Athens is one of the most historical cities in the world, and the architecture of the city is a tell-tale sign of the centuries of history that have been lived out within its walls. Athens is surrounded on three sides by mountains, and, on the fourth side, the city extends to the coast of the Mediterranean Sea. The area just off of the face of the sea is Pireas, the city’s harbor. All of the city streets lead to Pireas. Besides being surrounded by mountains, there are also eight hills within the city, most notably Acropolis and Lykavittos. The city’s center , Syntagma Square, is the city’s business district, home to most of Athens ‘ hotels, restaurants, bars, and banks. The Plaka, seated at the foot of the Acropolis, is the city’s historic district with distinct remnants of the city’s Roman past. The top of the Acropolis is commonly referred to as the High City, the location of many marble temples dedicated to Athena. Another area worth mentioning is Psiri, the city’s industrial district, home of many local bars, cafes, and corner shops.
The most historical site in Athens is definitely Acropolis, home of the Parthenon, the Erectheion, and the Temple of Athena Nike.
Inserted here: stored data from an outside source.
First-principles data

We ran DFT-LDA on trigonal Sn2AuLi (space group P-3m1) (remark: doubtful: it includes the strain energy of another functional's geometry) and found that its formation energy from the elements is -0.3 eV per atom.

When Zn2NCl (space group R3m) is calculated with PET-OMat-S+D3(BJ) (machine-learned potential), the formation energy from the elements is -0.4 eV per atom.

We ran GGA-PBE on Bi_Sn in zeta′-SnAu5 (1 of 4 replaced) and found that its lattice constant a is 5.208 Å, its unit-cell parameter c is 14.77 Å, its average distance from the dopant site to its 12 nearest neighbors is 3.062 Å and its change in average atomic volume is 1.220 %.

When the (10-10) surface of Mn3Ir (space group P63/mmc) (8.9 Å film) is calculated with GGA-PBEsol (remark: doubtful), the γ_surf is 3.2 J/m2.

When C_N in α-LiH2N (with 12.5% carbon) is calculated with GGA-PBEsol, the computed widest gap in the density of states around EF is 1.353 eV and the computed energy separation between the highest filled and lowest empty states is 1.350 eV.

When the cubic RuVSi(1 1 0) surface (space group F-43m) (6.0 Å thick layer) is calculated with GGA-PBE, the vacuum work function is 3.9 eV.

We ran GGA-PBEsol on Ga substituting for Si (next to 4 Si) in SiGe (space group P-3m1) (under -1.2% of biaxial strain in the (0001) plane, 25% Ga) (remark: doubtful) and found that its unit-cell parameter c is 13.30 Å, its average distance from the dopant site to its 4 nearest neighbors is 2.437 Å and its change in average atomic volume is 2.525 %.

We ran SevenNet-0 (machine-learned potential) on cubic ThB12 (space group Fm-3m) and found that its average volume per atom is 8 Å^3/atom.

We ran PET-MAD-S 1.6 (machine-learned potential) on orthorhombic ZrSiC2 (space group Pmc21) and found that its K0 is 163 GPa.

When P substituting for Se in Al2SeS (space group P-6m2) (12.5% P) is calculated with PBE+D3(BJ) (remark: doubtful), the total magnetic moment per cell is 0.999 μB.

We ran GGA-PBE on rhombohedral AuNiMn2Sb2 (space group R3m) (remark: doubtful: it includes the strain energy of another functional's geometry) and found that its formation energy from the elements is 0.0 eV per atom.

We ran PET-OMat-S (machine-learned potential) on Al5GaN4P2 (space group P31m) and found that its K0 is 130 GPa.

When Cu_i^× in rhombohedral Bi2PbTe4 (space group R3m) (28-atom simulation cell) is calculated with rev-vdW-DF2 (remark: doubtful: the k-points may have missed a band edge, or a crossing of bands), the computed widest gap in the density of states around EF is 0.243 eV. In experiments on Bi2PbTe4 (R-3m), the band gap is 0.23 eV (an indirect gap, at 17 K, by angle-resolved photoemission, on a single crystal).

When monoclinic K2H4PN (space group Pm) is calculated with GGA-PBE, the average electron effective mass is 0.44 m_e.

When the monoclinic Mo4W3(1 1 0) surface (space group C2/m) (8.6 Å thick layer) is calculated with GGA-PBEsol, the mean distance to the closest neighbouring atom is 2.600 Å, the vertical distance between the film's topmost and bottommost nuclei is 7.605 Å and the minimum nearest-neighbour distance is 2.500 Å.

When cubic GaKCs2Cl6 (space group F-43m) is calculated with GGA-PBEsol (remark: doubtful), the hole eff. mass (directional harmonic avg.) is 3.247 m_e.

When the hexagonal CrN(11-20) surface (space group P-6m2) (5.4 Å thick layer) is calculated with r2SCAN+rVV10, the DOS within ~0.2 eV of EF is 0.730 states/eV per atom.

When the orthorhombic NiB(0 0 1) surface (space group Cmcm) (10.4 Å thick layer) is calculated with GGA-PBE, the DOS within ~0.2 eV of EF is 0.284 states/eV per atom.

We ran rVV10 on a freestanding sheet of hexagonal BN (space group P-6m2) (2-layer) (remark: doubtful) and found that its E_vac − E_CBM is 1.4 eV. In the lab, BN (cubic, F-43m) shows an electron affinity of -0.3 eV.

We ran GGA-PBE on a neutral Al-on-Y antisite in YAlSi (space group Cmcm) (36-atom cell, from the pure elements) (remark: doubtful: it includes the strain energy of another functional's geometry) and found that its defect formation energy is 3.0 eV.

We ran GGA-PBE on the tetragonal NbLaO4(0 0 1) surface (space group I41/a) (5.9 Å thick layer) and found that its mean distance to the closest neighbouring atom is 1.951 Å, its vertical distance between the film's topmost and bottommost nuclei is 4.681 Å and its minimum nearest-neighbour distance is 1.830 Å.

We ran GGA-PBE on the trigonal AlGa2P2Sb(11-20) surface (space group P3m1) (6.1 Å thick layer) and found that its E_vac − E_CBM is 4.8 eV.

When a freestanding sheet of Pb2SO is calculated with HSE06@PBE, the ionisation energy is 4.9 eV.

We ran GGA-PBE on monoclinic HfGeN2O (space group Cc) and found that its formation energy from the elements is -1.3 eV per atom.

We ran PET-OMAD-S (machine-learned potential) on Al_Sn in hexagonal SnNbS2 (space group P63/mmc) (1 of 8 replaced) and found that its ΔE_sub is 0.4 eV.

When a freestanding sheet of trigonal Mo2ZrO8 (space group P-3m1) (2-layer) is calculated with PBE+D3(BJ), the E_vac − E_CBM is 5.6 eV.

When cubic HgCdRb2F6 (space group Fm-3m) is calculated with GGA-PBEsol, the average electron effective mass is 0.40 m_e.

When Se_Mo^× in hexagonal ordered W0.5Mo0.5Se2 (space group P-6m2) (24-atom cell, μi = μi(pure element)) is calculated with rev-vdW-DF2, the defect formation energy is 5.1 eV.

We ran GGA-PBEsol on the monoclinic GeSi2N4(0 1 0) surface (space group P21/m) (7.4 Å thick layer) and found that its γ_surf is 2.6 J/m2.

When a freestanding sheet of orthorhombic CeTe3 (space group Cmcm) (1 ML) is calculated with rev-vdW-DF2, the vacuum work function is 5.0 eV.

We ran r2SCAN meta-GGA on Va_Ba^× (site 2 of 2) in orthorhombic Ti2ZrBa3O9 (space group Cmm2) (30-atom cell, μi = μi(pure element)) (remark: doubtful: it includes the strain energy of another functional's geometry) and found that its defect formation energy is 9.6 eV.

We ran r2SCAN+D3(BJ)-ATM on Va_O^× (next to 1 Al and 2 Nb) in orthorhombic NbAlO4 (space group Pbcn) (48-atom simulation cell) and found that its computed widest gap in the density of states around EF is 2.605 eV and its computed energy separation between the highest filled and lowest empty states is 0.139 eV.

However, there are many other sites in Athens that have just as much historical value, though they are tucked in amongst the grayness of the city’s modern architecture. The best way to see everything that Athens has to offer is to start in Acropolis and work your way down. A walk through the areas at the foot of the Acropolis — Anafiotika, Plaka, Monastiraki and Thiseio — will merit a wealth of historical buildings, from remnants of the Roman Era to art deco buildings from the late 20th century.
Because Athens is a city with such a long and great history, its museums are packed with artifacts and arts that no other city in the world has to offer. There are four major museums that every tourist should visit, though there are many more that are notable. The four main museums are the Acropolis Museum, the Benaki Museum, the National Archeological Museum of Athens , and the Museum of Cycladic Art.
For upscale shopping, head for Kolonaki, just outside of Syntagma Square, or, for less upscale and more original souvenirs, check out Ermou Street. Most of the city’s restaurants are clustered around Syntagma Square; however, Psiri has recently been earning a name for itself as far as dining and drinking is concerned. While the businesses in Syntagma Square are fairly tourist-oriented, the businesses around Psiri are more artsy and less expensive. The smaller shops often have the best food as well. Psiri is also a great area for nighttime drinking and socalizing; however, the club district is located on the harbor, and many of the parties move out to the beach during the summer months.